Work order: Do these statements agree with the excerpt on Oscar Pistorius and the two CU-Boulder professors? For each one, answer yes or no and quote the deciding words exactly. (a) The leg prostheses Pistorius uses in track events are made of carbon fiber. (b) The IAAF officials cited a French study in their ruling. (c) The data presented in April 2008 showed that Pistorius gained a physiological advantage from the prostheses.

Excerpt:
____

Oscar Pistorius (courtesy: Action Images / Craig Brough)

BOULDER, Colo. — “The Blade Runner,” a South African sprinter and bilateral leg amputee set to create a stir at the upcoming 2012 London Olympics, has two CU-Boulder professors to thank for helping him make his way to the starting line.

Integrative physiology professors Rodger Kram and Alena Grabowski were involved in studies analyzing the performance of Oscar Pistorius, who uses blade-like, carbon fiber leg prostheses in track events.

Shortly before the 2008 Olympics, Pistorius was barred from international competition by officials from the International Association of Athletics Federations (IAAF), who, citing a German study, ruled his Cheetah Flex-Foot leg prostheses gave him an advantage over other runners.

Data presented in April 2008 by a team that included Kram and Grabowski to the Court of Arbitration for Sport in Lausanne, Switzerland — an international group set up to settle disputes in sports — showed Pistorius gained no physiological advantage over competitors when using the prostheses.

____

Data records:
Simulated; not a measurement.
{"formula": "SrRh6SiBi3", "space_group": "P-6m2", "property": "optical response and colour of a metal", "method": {"name": "r²SCAN", "program": "dft", "known_error": "In our tests on 21 metals, its reflectance near 633 nm missed the measured one by 4 percentage points in the median, but by 19 to 28 in copper, TiN and AuAl₂, and in an earlier test by 38 in VN."}, "notes": ["The spectrum is that of independent particles, without local fields or spin–orbit coupling. The free electrons' damping isn't calculated, but taken as 0.1 eV. The transitions between bands are smeared by 0.1 eV, and their lifetimes, which would smooth peaks and dips, are left out.", "A reflectance is a flat surface's at normal incidence, and the colour is that of its mirror reflection in daylight. They and ε are means over polarisations. The film is free-standing and has that mean ε, and the sunlight is AM1.5G. The sphere is far smaller than the wavelength, and a value for a range is a mean over photon energy.", "The lowest plasmon is taken as the first energy at which ε₁ rises through zero with an ε₂ under 2, or under 5 if that zero is sharp. The strongest peak of energy loss can lie far higher. Over 8 eV ε₁ often grazes zero, so the plasmon can be many eV wide, and another zero could have counted. Its energy hasn't been tested against measurement."], "values": {"unscreened_plasma_energy_of_free_electrons_eV": 3.11, "least_unscreened_plasma_energy_over_polarisations_eV": 2.9, "polarisation_of_plasmon_and_onset": "none, as they are those of the mean ε", "lowest_plasmon_eV": 15.4, "interband_onset_eV": null, "reflectance_percent": {"450 nm": 55, "550 nm": 54, "633 nm": 54, "650 nm": 54}, "permittivity_at_633_nm": {"ε1": 2.4, "ε2": 23}, "interband_ε2": {"0.5 eV": 63, "0.75 eV": 36, "1 eV": 31, "1.25 eV": 33, "1.5 eV": 28, "2 eV": 23, "3 eV": 12, "5 eV": 7.2}, "colour_CIELAB": {"L*": 79, "a*": 0, "b*": 0, "C*": 1}, "sunlight_absorbed_by_an_opaque_piece_percent": 43, "daylight_through_a_10_nm_film_percent": 20, "width_of_hyperbolic_range_eV": 0.0, "absorption_of_a_small_sphere_in_water_um2_per_um3": {"400 to 700 nm": 15, "700 to 1350 nm": 4.6}, "mean_interband_ε2_from_800_to_2500_nm": 35}, "structure": {"cell": {"a": 7.675, "c": 3.991}, "sites": [["Sr", "1a", 0, 0, 0], ["Rh", "3j", 0.5168, 0.4832, 0], ["Rh", "3k", 0.215, 0.785, 0.5], ["Si", "1c", "1/3", "2/3", 0], ["Bi", "3k", 0.8094, 0.1906, 0.5]], "relaxed_in": "r²SCAN", "starting_structure": "a calculated one from the Open Quantum Materials Database"}, "ground_state": {"method": "r²SCAN", "program": "dft", "energy_above_hull_meV_per_atom": 34, "magnetic_order": "none"}, "notes_on_the_results": {"notes": ["The free electrons' plasma energy is 3.11 eV (3.2 across c and 2.9 along c). The mean ε₁ first rises through zero at 0.83 eV, but with an ε₂ of 32 that is too damped to count as a plasmon. The lowest zero that is sharp, or has little loss, is the plasmon at 15.40 eV.", "The mean ε₂ of the transitions between bands is already over 1 at 0.3 eV, the lowest energy that is looked at, so no onset is given. A clear window, in which it stays under 1 just above the plasmon, is looked for only where the plasmon lies under 5 eV.", "At 633 nm, depending on the polarisation, it reflects 56% across c and 49% along c, a contrast of 7 points.", "The absorption of a small sphere of it in water has no strong, clear peak between 0.5 and 5 eV, but rises to 55 μm² per μm³ by 5 eV. The sphere's plasmon needs ε₁ near −3.5 and a small ε₂.", "From 2.04 eV to 2.61 eV, ε₁ is negative for one polarisation and positive for another, and that is the widest of several such stretches. But to count as hyperbolic it has to be larger in size than ε₂ in both, and no such range is 0.05 eV wide. Within that stretch it comes nearest at 2.41 eV, where ε is −2.9 + 22i across c and 2.8 + 20i along c."]}, "run_times": {"this_property": ["r²SCAN single point with independent-particle optics (11 atoms, 396 k-points, 178 bands, k·p interpolation between the k-points): 2.6 min on 4 vCPUs (AMD EPYC)."]}}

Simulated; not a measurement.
{"formula": "Cs2PdSb2", "space_group": "Cmcm", "property": "large polarons", "method": {"name": "r²SCAN+rVV10, by Fröhlich's model and Feynman's solution of it, from the band masses, the Born charges and the vibrations at Γ, with the response to a field in r²SCAN", "program": "dft", "known_error": "In our tests on six simple semiconductors and halides, the electrons' coupling lay within 20% of the value that follows from measurements in five (listed by Devreese, arXiv:cond-mat/0004497) and was half of it in CuCl (whose measured phonon we took from memory), and holes, edges of d or f bands and compounds of Pb, Bi or Po weren't tested."}, "notes": ["Spin–orbit coupling is left out. Where an edge is made of the levels of Sb, other than s levels, it can change that carrier's mass severalfold, and the other values change with the mass.", "Masses are in electron masses, at the polar phonons' energy from each band edge, and α is the Fröhlich coupling. The model leaves out short-range forces, which can trap a carrier whatever its α.", "Here k is in the reciprocal vectors of the cell that is given.", "The remaining notes are on the crystal's structure and ground state.", "Without spin–orbit coupling, a narrow gap in r²SCAN+rVV10 of a compound of Sb, Te, Hg or Tl can be too wide as well as too narrow."], "caution": "Some of these results are doubtful; see the notes after them.", "structure": {"cell": {"a": 7.532, "b": 15.06, "c": 6.772}, "sites": [["Cs", "4c", 0, 0.1988, 0.25], ["Cs", "4c", 0, 0.6036, 0.25], ["Pd", "4a", 0, 0, 0], ["Sb", "8g", 0.1851, 0.8992, 0.25]], "relaxed_in": "r²SCAN+rVV10", "starting_structure": "a calculated one from the Materials Project"}, "values": {"electron_frohlich_coupling": null, "electron_polaron_binding_meV": null, "electron_polaron_mass_m_e": null, "hole_frohlich_coupling": null, "hole_polaron_binding_meV": null, "hole_polaron_mass_m_e": null, "mean_longitudinal_polar_phonon_meV": null}, "ground_state": {"method": "r²SCAN+rVV10", "program": "dft", "energy_above_hull_meV_per_atom": 0, "magnetic_order": "none"}, "notes_on_the_results": {"notes": ["A polar vibration is so soft that the coupling depends on small errors in the forces. The lowest polar one lies at 37 cm⁻¹, and its kinetic energy is 41% Sb, 33% Pd and 26% Cs. Adding (2.5 meV)² to the square of each vibration's energy changes the coupling by more than our limit of 8%.", "ε∞ is 7.84 and ε₀ is 12.1, and 1/ε∞ − 1/ε₀, as a mean over directions, is 0.0458. The longitudinal polar modes that screen most lie between 5 and 16 meV. One mean stands for them only roughly. Of all this, only ε∞ counts as a value.", "Electrons, at a point near k = (0.55, 0, 0.32): the conductivity mass is 0.57, and α uses ⟨√m⟩² = 0.59. Summed over the polar modes, α is 1.38, and with a mean phonon of 9 meV the length √(ħ/2mω) is 26.8 Å. The polaron is bound by 12.6 meV, and its mass is 0.75. None of these numbers for the electrons counts as a value, since they rest on that soft vibration.", "Holes, at the zone-boundary point k = (0, 0, 0.5): the conductivity mass is 1.7, and α uses ⟨√m⟩² = 1.7, over 2 bands. Summed over the polar modes, α is 2.33, and with a mean phonon of 9 meV the length √(ħ/2mω) is 15.9 Å. The polaron is bound by 21.8 meV, and its mass is 3.4. With the band's anisotropy, the coupling is taken to add to the polaron's mass as α = 3.28 would in a round band. The bands' mixing, which is left out, would make the polaron heavier. By direction and band, the masses run from about 0.57 to 13 or more, so one mass stands for them only roughly. None of these numbers for the holes counts as a value, since they rest on that soft vibration.", "With so narrow a calculated gap, ε∞ and a light band's mass can be far off, and the polarons' values with them."]}, "run_times": {"this_property": ["r²SCAN+rVV10 finite-difference Γ-point phonons with their ground state (10 atoms, 72 k-points): 79 s on 16 vCPUs (Intel Xeon).", "r²SCAN DFPT permittivity and Born charges with their ground state (10 atoms, 72 k-points, 7×7×7 k-mesh for the density and further k-points of its own for the field's response): 90 s on 16 vCPUs (AMD EPYC).", "r²SCAN+rVV10 single point with band energies, 2 runs (10 atoms, 36 k-points): 8 s (bands at 56 k-points) and 13 s (bands at 197 k-points) on 16 vCPUs (Intel Xeon).", "r²SCAN+rVV10 single point with band energies, 2 runs (10 atoms, 36 k-points): 5 s (bands at 1 k-point) and 6 s (bands at 4 k-points) on 4 vCPUs (AMD EPYC).", "Together these used 51 vCPU-minutes."]}}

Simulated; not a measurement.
{"formula": "Cu2CdGeS4", "space_group": "Pmn2_1", "property": "point defect", "of": {"defect": "Li on Cd's site"}, "method": {"name": "HSE06 supercell at one k-point, with the atoms held where r²SCAN left them after a search in PBEsol, and corrected for its size", "program": "VASP 6.6.1, with our DFT code for the band gap and the permittivities, and pydefect 0.10.1 for the correction", "known_error": "Only two deep acceptors' levels were checked, which were 0.06 and 0.13 eV deeper than measured."}, "notes": ["Charges from +1 to −1 were calculated, in a supercell of 64 atoms whose images lie 11.9 Å apart. There, at one mean-value k-point, away from Γ, VASP relaxed six defect structures with PBEsol, and then, with r²SCAN, the best at each charge that the defect held. A relaxation stops, often at its first step in the second functional, once it is predicted to gain under 4 meV more in the first or 8 meV in the second, and that gain is counted. One that runs out of steps may have up to 50 meV left. The size correction (after Kumagai and Oba) uses a static permittivity of 9.8 to 10.7 by axis.", "Only the nearest neighbours are listed, so longer bonds may be left out.", "A shallow level's depth isn't the hybrid's own, since the model takes its mass and permittivity from the study in r²SCAN.", "The remaining notes are on the crystal's structure and ground state.", "r²SCAN puts Cu's and Ag's filled d levels too high, so such a compound's gap is typically 0.6 to 1.1 eV too narrow, and can close."], "caution": "Some of these results are doubtful; see the notes after them.", "values": {"host_band_gap_eV": 1.67, "stable_charges": [0, -1], "transition_levels": [{"charges": "0/-1", "above_valence_band_eV": 0.09, "below_conduction_band_eV": 1.59, "kind": "shallow acceptor"}]}, "structure": {"cell": {"a": 7.698, "b": 6.536, "c": 6.293}, "sites": [["Cu", "4b", 0.2494, 0.172, 0], ["Cd", "2a", 0, 0.3423, 0.498], ["Ge", "2a", 0, 0.6776, 0.9958], ["S", "2a", 0, 0.3451, 0.9027], ["S", "2a", 0, 0.7047, 0.3523], ["S", "4b", 0.2304, 0.8449, 0.863]], "relaxed_in": "r²SCAN", "starting_structure": "a measured one from the Crystallography Open Database"}, "ground_state": {"method": "r²SCAN", "program": "our DFT code", "energy_above_hull_meV_per_atom": 0, "magnetic_order": "none"}, "notes_on_the_results": {"notes": ["VASP then ran HSE06 on two of the defect's structures and on the perfect cell, with the atoms held. Those are the states that were stable in r²SCAN or might become so, and the hybrid hasn't tested any other charge. The valence-band top is the perfect cell's highest level, moved by r²SCAN's step from its k-point to the true top, and the gap of 1.7 eV is HSE06's by our DFT code.", "As the Fermi level rises through the gap, the defect's charge goes from 0 to −1. (0/−1) is shallow: no deeper state of its hole was found, and a hydrogen-like model with a calculated band mass of 0.68 free-electron masses binds it by roughly 0.087 eV. No positive state was found to be stable in the gap.", "Counting from the valence-band top, the study from r²SCAN's energies, in the same gap, has (0/−1) shallow, about 0.087 eV from the valence-band top by a hydrogen-like model.", "At a charge of −1, it has 4 S at 2.45 to 2.48 Å, where Cd had 4 S at 2.55 Å.", "In HSE06 some of the charge is in a band at a charge of 0, so that state is left out.", "These further numbers aren't settled. A state at a charge of 0 isn't counted, since some of the charge is in a band. If it is counted, then by HSE06's own states, at 0 and −1, (0/−1) lies 0.16 eV above the valence-band top. The energy of so spread a hole depends on the cell. At its one k-point, the perfect crystal's highest filled level lies 0.13 eV below the valence-band top, and the hole gains up to 0.10 eV by exchange with itself."]}, "run_times": {"this_property": ["Our DFT code, r²SCAN single point (16 atoms, 36 k-points): 9 s on 4 vCPUs (AMD EPYC).", "Our DFT code, HSE06 single point (16 atoms, 54 k-points): 75 s on 16 vCPUs (AMD EPYC).", "Our DFT code, r²SCAN single point with band energies (16 atoms, 64 k-points, bands at 4 k-points): 14 s on 4 vCPUs (AMD EPYC).", "Our DFT code, r²SCAN DFPT Γ-point phonons, permittivity and Born charges with their ground state (16 atoms, 72 k-points, 504-point k-mesh for the density and further k-points of its own for the field's response): 3.0 min on 16 vCPUs (AMD EPYC).", "pydefect, finite-size charge corrections, 6 runs: 2 to 3 s each on 4 vCPUs, summing to 13 s.", "Its runs, timed or not, include those on the perfect crystal, and the semilocal search for the defect's structures."]}}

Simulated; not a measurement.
{"formula": "AuRhSe2", "space_group": "R-3m", "property": "relaxed structure and formation energy", "method": {"name": "r²SCAN", "program": "our DFT code", "known_error": "On compounds other than oxides and halides in our tests, it missed measured formation enthalpies by 0.06 eV per atom and volumes by 1.6% on average. Its competing phases and elements may have used any of our builds. Put on one zero, their energies agreed within 0.13 meV per atom in nine of ten, but about one magnetic run in fifty ended in another state."}, "notes": ["A learned potential took the relaxation's first steps, and DFT finished it. No distortion of lower symmetry was looked for, except any that an order of spins or orbitals brings, so the crystal may be unstable against one.", "The values with spin–orbit coupling rest on a further run, with no atom moved. All the others leave it out. In our tests on six compounds, our DFT code and VASP differed by 0.01 eV per atom on average in the coupling's effect on the formation energy.", "The hull is built from a list of measured and predicted phases of these elements, in the same method. Most of those were relaxed by a learned potential and then loosely by DFT, which in a few left the potential's cell as it was.", "In our tests the cohesive energies of 22 transition metals missed by 0.4 eV per atom on average, and a compound carries its elements' errors in proportion.", "The formation energy is relative to fcc Au, fcc Rh and trigonal Se.", "Our list of phases has no other structure of this formula, so none was compared.", "With spin–orbit coupling a gap in r²SCAN is usually too narrow, so it needn't be nearer the real one than the gap without."], "caution": "Some of these results are doubtful; see the notes after them.", "structure": {"cell": {"a": 3.721, "c": 21.993}, "sites": [["Au", "3a", 0, 0, 0], ["Rh", "3b", 0, 0, 0.5], ["Se", "6c", 0, 0, 0.11]], "relaxed_in": "r²SCAN", "before_relaxation": {"source": "a calculated one from the Alexandria database", "space_group": "R-3m", "cell": {"a": 3.769, "c": 22.11}, "sites": [["Au", "3a", 0, 0, 0], ["Rh", "3b", 0, 0, 0.5], ["Se", "6c", 0, 0, 0.1108]]}}, "values": {"formation_energy_eV_per_atom": -0.372, "energy_above_hull_meV_per_atom": 15, "cohesive_energy_eV_per_atom": 3.85, "band_gap_eV": 0.35, "gap_is_direct": false, "least_direct_gap_eV": 1.13, "density_g_per_cm3": 8.65, "volume_Å3_per_atom": 21.98, "magnetic_order": "none", "formation_energy_with_spin_orbit_eV_per_atom": -0.359, "band_gap_with_spin_orbit_eV": 0.17, "least_direct_gap_with_spin_orbit_eV": 1.09, "dimensions_of_bonding": 3, "is_polar": false, "nearest_neighbours_Å": {"Au–Se": 2.42, "Rh–Se": 2.48}, "neighbours": {"Au": "2 Se at 2.42 Å (180° apart)", "Rh": "6 Se at 2.48 Å [RhSe₆ octahedron, angles 83 to 97°]", "Se": "1 Au at 2.42 Å and 3 Rh at 2.48 Å"}, "shortest_distances_of_other_pairs_Å": {"Au–Au": 3.72, "Rh–Rh": 3.72}, "lowest_mixture_of_other_formulas": [{"formula": "RhSe2", "space_group": "Pnma", "share_of_atoms": 0.75, "formation_energy_eV_per_atom": -0.517, "structure_is_from": "the Materials Project"}, {"formula": "Au", "share_of_atoms": 0.25}], "energy_above_that_mixture_meV_per_atom": 15}, "notes_on_the_results": {"notes": ["With a gap as narrow as this crystal's, r²SCAN can put the wrong valley lowest, as it does in Ge.", "Through its 6 Se, Rh shares edges with 6 Rh. That count leaves out Au.", "No moments survive from a start with parallel spins.", "The band gap is indirect, from a point near k = (0.12, 0, 1.27) to a point near k = (0, 0.33, 0.85). The least direct gap lies at a point near k = (0, 0.28, 0.88). Here k is in the reciprocal axes of the conventional cell.", "In r²SCAN, a gap as narrow as this crystal's is often half the real one, or less."]}, "run_times": {"relaxation_and_ground_state": ["The learned potential PET-MAD, first guess at the structure, which DFT may not use (4 atoms): 14 s on 4 vCPUs (AMD EPYC).", "Our DFT code, r²SCAN single point, 3 runs (4 atoms): from 6 s (196 k-points) to 7 s (400 k-points) on 4 vCPUs (AMD EPYC), summing to 20 s.", "Our DFT code, r²SCAN relaxation (4 atoms, 256 k-points, 4 steps): 9 s on 4 vCPUs (AMD EPYC).", "Our DFT code, r²SCAN single point with band energies, 3 runs (4 atoms, 338 k-points): from 8 s (bands at 57 k-points) to 12 s (bands at 155 k-points) on 4 vCPUs (AMD EPYC), summing to 29 s.", "Our DFT code, r²SCAN+SOC single point with band energies (4 atoms, 196 k-points, bands at 12 k-points): 13 s on 4 vCPUs (AMD EPYC).", "Our DFT code, r²SCAN+SOC single point with band energies (4 atoms, 196 k-points, with a search for the band edges over many further k-points): 6 s on 16 vCPUs (AMD EPYC).", "Together these used 7.3 vCPU-minutes."]}}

____

Written answer:
(a) Yes: "uses blade-like, carbon fiber leg prostheses in track events"
(b) No: "citing a German study"
(c) No: "showed Pistorius gained no physiological advantage over competitors when using the prostheses"